Thursday, September 24, 2009

Compensation

For once, I was in an aisle in the make-up section of Wal-Mart. I happened to notice a little boy of around five who was throwing something up in the air and catching it distractedly while his mother talked to him (also distractedly, as she was picking out the best shade for her skin tone, I suppose).

I paused for a moment in the next aisle, and after not finding what I needed, went on to the third. There again was the mother and child, but neither had seemed to notice me yet. As I searched, I overheard the mother asking the boy if a certain shade of nail polish was "right" for her. The boy actually gave her feedback, although I don't remember his exact words.

The sociological stereotyper in me found this funny as much as I tried to fight it, and as much as I knew there was really nothing wrong with the picture. I was surprised that a male child of such a young age would bother to give his mother feedback on something like nail polish. I couldn't help but wonder if "shopping trips with mom" in this fashion would cause him to grow up more feminine than if he had gone "tool shopping with dad" (assuming there is a father in the picture, of course).

However, as I moved further down and the two began to leave, the boy noticed me for the first time and stopped almost mid-sentence about the nail polish. He was awkwardly quiet until they were almost out of the aisle, when he very abruptly changed the subject by asking his mom loudly, "You know I played basketball at school today?"

I think I got my answer.

Tuesday, September 22, 2009

Shall I Chance It?

I'm not one to take certain kinds of chances easily. I hate it, I hate it, I hate it. Why would I risk putting myself on the line when there is a possibility for failure in the imminent future?

But doesn't that same threat apply to daily life?

According to this logic, why should I get out of bed and put on clothes to face the world outside? Why should I even bother to attend classes, do the homework, take tests, or write papers? Why should I talk to anyone or go through the strenuous effort of maintaining a serious lasting relationship? Why should I even consider a future ahead of me that is anything but dismal?

I could meet with any manner of disaster daily. Rejection, disappointment, insufficiency, etc., etc. Even death! Yet, even though this "terrifying" prospect of basic day-to-day living now seems greater than taking advantage of any fresh opportunity that could present itself to me, I still hesitate. I reconsider sending in that application, and cringe at the thought of it until I hear a response if I do submit. I have second thoughts about going to that meeting where I might not know anyone personally, and will often skip it entirely to my own later dismay. I keep the question or comment to myself in class, even though at first I think it might be relevant.

Why is it easier to deal with larger uncertainty than a microcosm of it?

If I can chance total failure and rejection daily in front of everyone, then why the hell can't I just let go, step out of my safety zone, and try something for myself? Thinking that my sense of self is too fragile for me is only an illusion, especially considering that it's obviously not too fragile for my unforgiving society. I don't want to be known as the general who wins great wars but not small battles. It just doesn't make sense.

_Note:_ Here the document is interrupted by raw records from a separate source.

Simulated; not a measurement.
{"formula": "LiH2PO3", "space_group": "Pna2_1", "property": "band gap under pressure", "method": {"name": "r²SCAN, from cells of slightly less and more volume with the shape and atoms relaxed, at 0 K", "program": "dft", "known_error": "In our tests of r²SCAN on nine mostly stiff crystals without moments, the gap's dE/d ln V was on average 1.0 eV from the measured one and its dE/dP 7 meV per GPa, though a soft crystal's error per GPa can be many times that."}, "notes": ["The remaining notes are on the crystal's structure and ground state.", "The gap in r²SCAN is typically 20 to 30% too narrow, by our tests."], "values": {"gap_slope_with_pressure_meV_per_GPa": 35.0, "gap_slope_with_log_volume_eV": -1.05, "least_direct_gap_slope_with_log_volume_eV": -1.16, "hydrostatic_bulk_modulus_GPa": 29.9}, "structure": {"cell": {"a": 11.033, "b": 5.048, "c": 5.154}, "sites": [["Li", "4a", 0.0796, 0.0141, 0], ["H", "4a", 0.1282, 0.5762, 0.396], ["H", "4a", 0.1599, 0.5013, 0.8632], ["P", "4a", 0.1537, 0.32, 0.4836], ["O", "4a", 0.0693, 0.1218, 0.3614], ["O", "4a", 0.1229, 0.3337, 0.7852], ["O", "4a", 0.2124, 0.771, 0.9414]], "relaxed_in": "r²SCAN", "starting_structure": "a calculated one from the Materials Project"}, "ground_state": {"method": "r²SCAN", "program": "dft", "energy_above_hull_meV_per_atom": 2, "band_gap_eV": 7.77, "magnetic_order": "none"}, "notes_on_the_results": {"notes": ["With 2% less and more volume (steps of 0.02 in ln V), and the shape and atoms relaxed, the pressure changes by +0.63 and −0.57 GPa, which is a bulk modulus of 29.9 GPa. Each 1% of volume changes a by 0.23%, b by 0.46% and c by 0.31%.", "The r²SCAN gap changes by +20 meV when squeezed and by −22 meV when stretched, so dE/d ln V is −1.05 eV and dE/dP is 35.0 meV per GPa.", "The least direct gap changes by +22 meV when squeezed and by −24 meV when stretched, so its dE/d ln V is −1.16 eV and its dE/dP is 38.7 meV per GPa."]}, "run_times": {"this_property": ["r²SCAN relaxation in a fixed cell, 6 runs (28 atoms, 144 k-points): from 17 s (2 steps) to 41 s (8 steps) on 16 vCPUs (AMD EPYC), summing to 2.8 min.", "r²SCAN single point with band energies, 3 runs (28 atoms, bands at 23 k-points): from 8 s (48 k-points) to 9 s (32 k-points) on 16 vCPUs (AMD EPYC), summing to 26 s.", "Together these used 52 vCPU-minutes."]}}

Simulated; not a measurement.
{"formula": "Cu2HgSnTe4", "space_group": "I-42m", "property": "phonon-limited electrical resistivity", "method": {"name": "An attempt at harmonic phonons and their coupling to the electrons by linear response in PBEsol, with spin–orbit coupling", "program": "dft", "known_error": "In our tests on 16 heavy metals it gave 0.6 to 1.3 times the measured resistivities, and typically 0.85 times."}, "notes": ["The second relaxation and the linear response have no dispersion forces.", "The second relaxation has no spin–orbit coupling.", "It's in PBEsol since the DFT code's linear response in r²SCAN doesn't take spin–orbit coupling.", "The remaining notes are on the crystal's structure and ground state.", "r²SCAN+rVV10 puts Cu's and Ag's filled d levels too high, so such a compound's gap is typically 0.6 to 1.1 eV too narrow, and can close."], "structure": {"cell": {"a": 6.22, "c": 12.295}, "sites": [["Cu", "4d", 0, 0.5, 0.25], ["Hg", "2a", 0, 0, 0], ["Sn", "2b", 0, 0, 0.5], ["Te", "8i", 0.2476, 0.2476, 0.3574]], "relaxed_in": "r²SCAN+rVV10", "starting_structure": "a calculated one from the Materials Project"}, "values": {"resistivity_300K_microohm_cm": null}, "ground_state": {"method": "r²SCAN+rVV10", "program": "dft", "energy_above_hull_meV_per_atom": 2, "magnetic_order": "none"}, "notes_on_the_results": {"notes": ["No value is given. Its phonons are real at the calculated wavevectors but come out imaginary between them, as they do in a crystal that is nearly unstable, or on a mesh that is too coarse. One such is 1.2i meV, at q = (0.08, 0, 0) in the reciprocal axes of the cell that is given, which may be a real instability or the interpolation's fault. There were 2 runs, in which the phonons' mesh, the k-points and the Fermi surface's mesh stood for supercells of the following widths. At 12, 37 and 98 Å, some phonons came out imaginary between the calculated wavevectors. At 17, 35 and 105 Å, the run couldn't be completed. For the linear response, the crystal was first relaxed again in PBEsol, where its volume is 0.8% smaller."]}, "run_times": {"this_property": ["PBEsol single point, 2 runs (8 atoms): 7 s (36 k-points) and 19 s (392 k-points) on 4 vCPUs (AMD EPYC).", "PBEsol relaxation (8 atoms, 144 k-points, 5 steps): 19 s on 4 vCPUs (AMD EPYC).", "PBEsol+SOC DFPT electron–phonon coupling with its ground state, Boltzmann resistivity and Eliashberg equations, stopped early after an imaginary phonon (8 atoms, 243 k-points, 9-point q-mesh): 8.7 h on 60 vCPUs (Intel Xeon).", "PBEsol+SOC DFPT electron–phonon coupling with its ground state, Boltzmann resistivity and Eliashberg equations, unfinished (8 atoms, 128 k-points, 16-point q-mesh): 20 h on 60 vCPUs (Intel Xeon).", "Together these used 1724 vCPU-hours."]}}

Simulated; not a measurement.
{"formula": "La7Ir5In6Ge3", "space_group": "P-6", "property": "plasma frequency and Fermi velocity", "method": {"name": "r²SCAN", "program": "The DFT code and BoltzTraP2 26.3.1", "known_error": "In our tests on 28 metals, its plasma frequencies missed the measured ones by 13% in the median and were mostly too high, most of all in the magnets Fe and FeSn, at 1.7 and 2.6 times the measured."}, "notes": ["BoltzTraP2 interpolated the bands from 336 irreducible k-points. The sums over the Fermi surface are at 300 K, without spin–orbit coupling. The plasma frequency is Drude's, unscreened. All electrons are taken to have one mean free path λ, which isn't calculated. Correlations that make electrons heavier are left out."], "structure": {"cell": {"a": 11.73, "c": 4.281}, "sites": [["La", "1a", 0, 0, 0], ["La", "3j", 0.0721, 0.3754, 0], ["La", "3j", 0.3782, 0.2915, 0], ["Ir", "1c", "1/3", "2/3", 0], ["Ir", "1e", "2/3", "1/3", 0], ["Ir", "3k", 0.2508, 0.0832, 0.5], ["In", "3k", 0.1674, 0.6463, 0.5], ["In", "3k", 0.5185, 0.1687, 0.5], ["Ge", "3k", 0.0786, 0.8431, 0.5]], "relaxed_in": "r²SCAN", "starting_structure": "a guess, made by putting other elements into another crystal's structure, and relaxing or resizing it with learned potentials"}, "values": {"plasma_frequency_eV": 1.51, "rms_fermi_velocity_1e5_m_per_s": 1.63, "resistivity_times_mean_free_path_1e-16_ohm_m2": 38.1, "lowest_plasma_frequency_eV": 1.28, "highest_plasma_frequency_eV": 1.89, "resistivity_times_mean_free_path_along_best_axis_1e-16_ohm_m2": 23.4, "resistivity_times_mean_free_path_along_worst_axis_1e-16_ohm_m2": 55.4}, "ground_state": {"method": "r²SCAN", "program": "dft", "energy_above_hull_meV_per_atom": 6, "magnetic_order": "none"}, "notes_on_the_results": {"notes": ["The plasma frequency is 1.28 eV in the ab plane and 1.89 along c, with a root mean square of 1.51. On their own k-mesh, these sums have 0.80 states per eV and atom at the Fermi level.", "The resistivity times λ is 55.4 × 10⁻¹⁶ Ω m² in the ab plane and 23.4 along c, with a harmonic mean of 38.1."]}, "run_times": {"this_property": ["r²SCAN single point with band energies, 7 runs (21 atoms, 144 k-points): from 25 s (bands at 24 k-points) to 4.7 min (bands at 320 k-points) on 16 vCPUs, summing to 15 min.", "BoltzTraP2, band interpolation and Boltzmann transport, 4 runs (21 atoms): from 3 s (12 bands, 24 irreducible k-points) to 5 s (13 bands, 336 irreducible k-points) on 4 vCPUs (AMD EPYC), summing to 15 s.", "Together these used 4.0 vCPU-hours."]}}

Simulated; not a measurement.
{"formula": "CuSbS2", "space_group": "P-1", "property": "spin–orbit splittings at the band edges", "method": {"name": "r²SCAN with spin–orbit coupling", "program": "dft", "known_error": "In our tests on 11 semiconductors with no atom heavier than tellurium, r²SCAN's split-off energies were typically 5% under the measured ones (in Carrier and Wei, arXiv:cond-mat/0403409), while its gaps are usually too narrow, and its spin splittings have had only one test against measurement (Sakano et al., arXiv:1205.3005)."}, "notes": ["The bands, and so the gap, were made self-consistent with spin–orbit coupling, with no atom moved.", "The crystal has an inversion, which with time reversal keeps every level twofold, so no band's spins are split.", "Coordinates of k are in the reciprocal axes of the conventional cell.", "The remaining notes are on the crystal's structure and ground state.", "r²SCAN+rVV10 puts Cu's and Ag's filled d levels too high, so such a compound's gap is typically 0.6 to 1.1 eV too narrow, and can close."], "structure": {"cell": {"a": 5.721, "b": 5.837, "c": 6.622, "alpha": 118.34, "beta": 102.49, "gamma": 98.08}, "sites": [["Cu", "2i", 0.0432, 0.029, 0.3368], ["Sb", "2i", 0.4094, 0.6387, 0.7818], ["S", "2i", 0.1841, 0.3661, 0.29], ["S", "2i", 0.3407, 0.1854, 0.734]], "relaxed_in": "r²SCAN+rVV10", "starting_structure": "a calculated one from the Alexandria database"}, "values": {"r²SCAN_gap_without_the_coupling_eV": 0.69, "r²SCAN_gap_with_the_coupling_eV": 0.68, "valence_top_at": "near k = (−0.32, 0.39, 0.01)", "conduction_bottom_at": "near k = (0.45, 0.51, −0.39)", "valence_spin_splitting_meV": 0, "valence_spin_splitting_coefficient_α_eV_Å": 0, "conduction_spin_splitting_meV": 0, "conduction_spin_splitting_coefficient_α_eV_Å": 0}, "measured": ["Measured on CuSbS2 (Pnma): band gap 1.5 eV (direct, p-type).", "Measured on CuSbS2 (Pnma): optical gap 1.5 eV (surface oxidised to antimony oxide, optical measurements).", "Measured on CuSbS2 (Pnma): optical gap 1.4 eV (taken as an indirect edge, at an unstated temperature, by diffuse reflectance, on a powder)."], "ground_state": {"method": "r²SCAN+rVV10", "program": "dft", "energy_above_hull_meV_per_atom": 137, "magnetic_order": "none"}, "notes_on_the_results": {"notes": ["Without the coupling, neither edge is a threefold level that lies clear of the other bands, so no split-off energy is given.", "The remaining notes are on the crystal's structure and ground state.", "Another structure of this formula, a measured one (COD 9009503) in space group Pnma, lies 135 meV per atom below the crystal."]}, "run_times": {"this_property": ["r²SCAN single point (8 atoms, 60 k-points): 12 s on 4 vCPUs (Intel Xeon).", "r²SCAN single point (8 atoms, 245 k-points): 10 s on 16 vCPUs (AMD EPYC).", "r²SCAN single point with band energies, 3 runs (8 atoms, 150 k-points): from 10 s (bands at 75 k-points) to 19 s (bands at 76 k-points) on 16 vCPUs (Intel Xeon), summing to 40 s.", "r²SCAN single point with band energies (8 atoms, 150 k-points, bands at 15 k-points): 24 s on 4 vCPUs (Intel Xeon).", "r²SCAN+SOC single point with band energies (8 atoms, 96 k-points, with a search for the band edges over many further k-points): 14 s on 16 vCPUs (AMD EPYC).", "Together these used 19 vCPU-minutes."]}}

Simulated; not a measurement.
{"formula": "PtCu2Ga2", "space_group": "C2/m", "property": "orbital make-up of the electronic states", "method": {"name": "r²SCAN, with Löwdin's projections of the states", "program": "our DFT code", "known_error": "In our tests on 61 crystals, our DFT code and VASP agreed within 0.05 eV on a centre and 1 point on a share nine times in ten, but another choice of orbitals often changes a share by 10 to 60% of itself, and typically moves a centre by 0.1 eV, or by 0.3 for an early metal's d and 0.7 for a metal's p."}, "notes": ["Our DFT code projects the states on free atoms' orbitals, made orthogonal by Löwdin's method, and our own script averages over energy, so counts and shares are approximate.", "A shell's centre is the mean energy of the middle 80% of its filled states, over all its element's atoms, and its marks are the means around their 10% and 90% points. Its count includes its share of the bonds, so a formally empty shell has one too.", "Energies are from the Fermi level, and states are counted down to −12 eV, or −17 for Ga 4s and Ga 4p. A shell may have gaps between its marks, so its centre is a mean and needn't be a level. Weight in a distant band can pull a mark far out, and the centre too.", "Densities of states are of both spins, and are converged to about 5%, except beside narrow peaks and in dips. Those at the Fermi level are averaged over about 0.1 eV, so beside a steep edge they take in its tail.", "The rest of the states lies in shells that aren't named, such as most elements' outer s, or in no orbital, as between the atoms. Most metals' empty p shells aren't projected on, so their neighbours' counts and shares take in part of that weight.", "These states are calculated without spin–orbit coupling, which would split Pt 5d."], "values": {"filled_shells": {"Pt 5d": {"electrons_per_atom": 9.0, "centre_eV": -3.97, "lower_mark_eV": -6.0, "upper_mark_eV": -1.9}, "Cu 3d": {"electrons_per_atom": 9.7, "centre_eV": -3.39, "lower_mark_eV": -4.8, "upper_mark_eV": -2.2}, "Ga 4s": {"electrons_per_atom": 1.2, "centre_eV": -7.36, "lower_mark_eV": -10.6, "upper_mark_eV": -1.7}, "Ga 4p": {"electrons_per_atom": 2.4, "centre_eV": -4.56, "lower_mark_eV": -8.9, "upper_mark_eV": -0.8}}, "states_at_the_fermi_level_per_eV_per_atom": 0.26, "mean_states_per_eV_per_atom_in_ranges_from_the_fermi_level": {"−1.5 to 0 eV": 0.3, "−0.3 to 0 eV": 0.26, "0 to 0.3 eV": 0.26, "0 to 1.5 eV": 0.26}, "shares_at_the_fermi_level_percent": {"Ga 4p": 48, "Pt 5d": 14, "Cu 3d": 14, "Ga 4s": 8, "the rest": 16}, "states_at_the_fermi_level_per_eV_per_atom_of_its_element": {"Pt 5d": 0.19, "Cu 3d": 0.093, "Ga 4s": 0.054, "Ga 4p": 0.32}}, "structure": {"cell": {"a": 8.192, "b": 3.591, "c": 6.21, "beta": 132.27}, "sites": [["Pt", "2a", 0, 0, 0], ["Cu", "4i", 0.1942, 0, 0.5889], ["Ga", "4i", 0.4124, 0, 0.2183]], "relaxed_in": "r²SCAN", "starting_structure": "a calculated one from the Alexandria database"}, "ground_state": {"method": "r²SCAN", "program": "our DFT code", "energy_above_hull_meV_per_atom": 71, "magnetic_order": "none"}, "notes_on_the_results": {"notes": ["Within 1.5 eV of the Fermi level the density of states, per eV and atom and averaged over about 0.1 eV, is highest (0.47) at the lower end of that range. Within 1.5 eV of the Fermi level it is lowest (0.21) at +0.85 eV."]}, "run_times": {"this_property": ["Our DFT code, r²SCAN single point with density of states (5 atoms, 12×12×12 k-mesh, 21×21×21 k-mesh for the density of states): 42 s on 16 vCPUs (AMD EPYC)."]}}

Therefore, I'm going to try and stop it. If I can deal with modern life, I can deal with silly chances that present themselves and grasp within them the possibility of a greater, more enriched life rather than the likelihood of catastrophe.

Monday, September 21, 2009

"Sorry, Wrong Number!" Text Message

Everyone hates to get the phone call from someone random looking for a Myrtle or Jim that you never knew existed. Usually it's an elderly woman that you can barely understand, or a guy who is pissed at you for the fact that he's dialed your number instead of his buddy's three times in a row.

But what about a text message of the same caliber?


This evening I got a text message from a number that was not saved in my phone (not that this fact in itself is surprising). The text read, verbatim: "Hey ambie its jjohnnie cum up to the school if u can lol im already here early my neighbor dropped me off or i coulsnt cum to gymnastics"

WHAT.

So I sent an admittedly over-the-top persnickety message in return: "Well that's very interesting, Johnnie, but I'm afraid I'll have to pass considering my name is not 'Ambie' and the last thing I want to be is in high school again."

The reply: "I am very sorry wrong #"

Is it just me, or was there a noticeable tone change between the first and second messages?


Anyway, the thing I realized in this ridiculous endeavor is that "wrong number text messages" are way more fun than "wrong number phone calls." For some reason, at least on my part, I feel more inclined to respond freely rather than politely. While those who call you generally know you about as well as someone who texts you, you don't have to hear a voice through a text and they don't hear yours. It's not so personal, and it leaves room for mischievous amusement that is less stressful. It's also easier to back out if the amusement turns sour, as ignoring a text message seems more undemanding than arguing with someone verbally which could lead to hanging up on them.

Is this the "prank call" of the future?? :)


It also made me realize that the war I'm going to have wage with my children later in life isn't "Eat your vegetables," but "PLEASE, FOR THE LOVE OF GOD WRITE OUT YOUR WORDS."